Work order - Each line that includes the word "atom" should be copied from the records.

Input records -
===============

Task: estimate the PBEsol result for wurtzite GaN with 16.7% B on the cation sublattice (0 GPa, one Ga40B8N48 quasirandom supercell, spatially uniform +P to −P switching through P6_3/mmc).
Answer: half of the polarisation reversal 2P_s along the c-axis 142.1 μC/cm2

Task: estimate the LDA result for B4 GaN with 4.17% cation deficiency and 4.17% nitrogen deficiency in the form of charge-compensating vacancies (no applied stress, Ga46N46 supercell, polarization reversed uniformly by way of the layered hexagonal phase).
Answer: half of the polarisation reversal 2P_s along the c-axis 124.0 μC/cm2

Q: What does r2SCAN give for Sc-doped wurtzite AlN with Sc on 41.7% of cation sites, confined to alternate (0001) planes (no applied stress, Al28Sc20N48 supercell, polarization reversed uniformly by way of the layered hexagonal phase)?
A: The half of the polarisation reversal 2P_s along the c-axis is 111.6 μC/cm2.

Task: estimate the LDA result for wurtzite GaN with 50% Sc on the cation sublattice ((0001) thin film, in-plane biaxial strain -1%, one Ga24Sc24N48 quasirandom supercell, homogeneous ferroelectric switching along the path through the planar h-BN-like configuration).
Answer: half of the polarisation reversal 2P_s along the c-axis 108.0 μC/cm2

Computed values

According to DFT (PBE), ErNiSn intermetallic (P-62m) has a compression modulus of 97 GPa. At the r2SCAN meta-GGA level, nickel platinum telluride (NiPtTe) (Pnma) shows a compression modulus of 143 GPa. At the r2SCAN meta-GGA level, CaPt4Be4 intermetallic (I4/mmm) shows a compression modulus of 154 GPa. According to r2SCAN meta-GGA, Zr2MoB2 (P4/mbm) has a compression modulus of 198 GPa.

Computed values

At the DFT (r2SCAN) level, Li2BaSiS4 (I-42m, no. 121) (on the lattice of Li2RaSiS4) shows a theoretical smallest direct gap of 3.165 eV.
According to hybrid DFT (HSE06), boron nitride (BN) (Fmm2, no. 42) (+1% biaxial strain in the (010) plane) has a theoretical smallest direct gap of 5.812 eV. In the lab, BN (hexagonal (layered), P63/mmc) shows a smallest direct gap of 6.42 eV (film, 300 K, photocurrent excitation spectroscopy).
At the DFT-PBEsol level, Zn4S2SeTe (P4mm) shows a density of states within about 0.2 eV of the Fermi level of 0.122 states/eV per atom.
According to MS2, ordered Cs0.5Rb0.5Cd0.5Zn0.5F3 (F-43m, no. 216) has an electron effective mass of 0.42 electron masses.
At the DFT (r2SCAN) level, CsK2AsO4 (I-42m, no. 121) (at 10 GPa) shows a theoretical smallest direct gap of 5.042 eV.
According to DFT-PBEsol, AgCu2Cl4 (I-4, no. 82) has an elastic constant C33 of 21.44 GPa, an elastic constant C44 of 11.55 GPa, a Poisson's ratio (Hill average) of 0.326, a longitudinal speed of sound in a polycrystal of 2.596 km/s, a transverse speed of sound in a polycrystal of 1.319 km/s and an elastic Debye temperature of 155.5 K.
At the DD-r²SCANH level, SbS2 (C2/m) (-1% biaxial strain in the (001) plane) shows a theoretical band gap of 1.24 eV.
At the r²SCAN+D3(BJ) level, BaRaCaSeO6 (F-43m, no. 216) (remark: doubtful) shows a hole mass (harmonic mean over directions) of 1.969 m_e.
According to DFT-PBEsol, Fe2Ni2Tl (R-3m, no. 166) has an elastic constant C13 of 118.5 GPa, an elastic constant C33 of 178.7 GPa, an elastic constant C44 of 42.87 GPa, a largest spin moment on one atom of 2.690 μB, a Poisson's ratio (Hill average) of 0.405 and a longitudinal speed of sound in a polycrystal of 4.250 km/s.
At the MACE-MPA-0 (machine-learned potential) level, LuC3O6H3 (R3m) shows a formation energy of -1.60 eV per atom.
At the hybrid DFT (HSE06) level, SrLuAgS3 (Cmcm, no. 63) shows a formation energy of -1.74 eV per atom.
At the DFT (LDA) level, ordered HfSn0.5Ge0.5O4 (I-4m2, no. 119) (remark: doubtful) shows a hole mass (harmonic mean over directions) of 1.557 m_e.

===============

Reply to the exercise -
At the DFT-PBEsol level, Zn4S2SeTe (P4mm) shows a density of states within about 0.2 eV of the Fermi level of 0.122 states/eV per atom.
According to DFT-PBEsol, Fe2Ni2Tl (R-3m, no. 166) has an elastic constant C13 of 118.5 GPa, an elastic constant C33 of 178.7 GPa, an elastic constant C44 of 42.87 GPa, a largest spin moment on one atom of 2.690 μB, a Poisson's ratio (Hill average) of 0.405 and a longitudinal speed of sound in a polycrystal of 4.250 km/s.
At the MACE-MPA-0 (machine-learned potential) level, LuC3O6H3 (R3m) shows a formation energy of -1.60 eV per atom.
At the hybrid DFT (HSE06) level, SrLuAgS3 (Cmcm, no. 63) shows a formation energy of -1.74 eV per atom.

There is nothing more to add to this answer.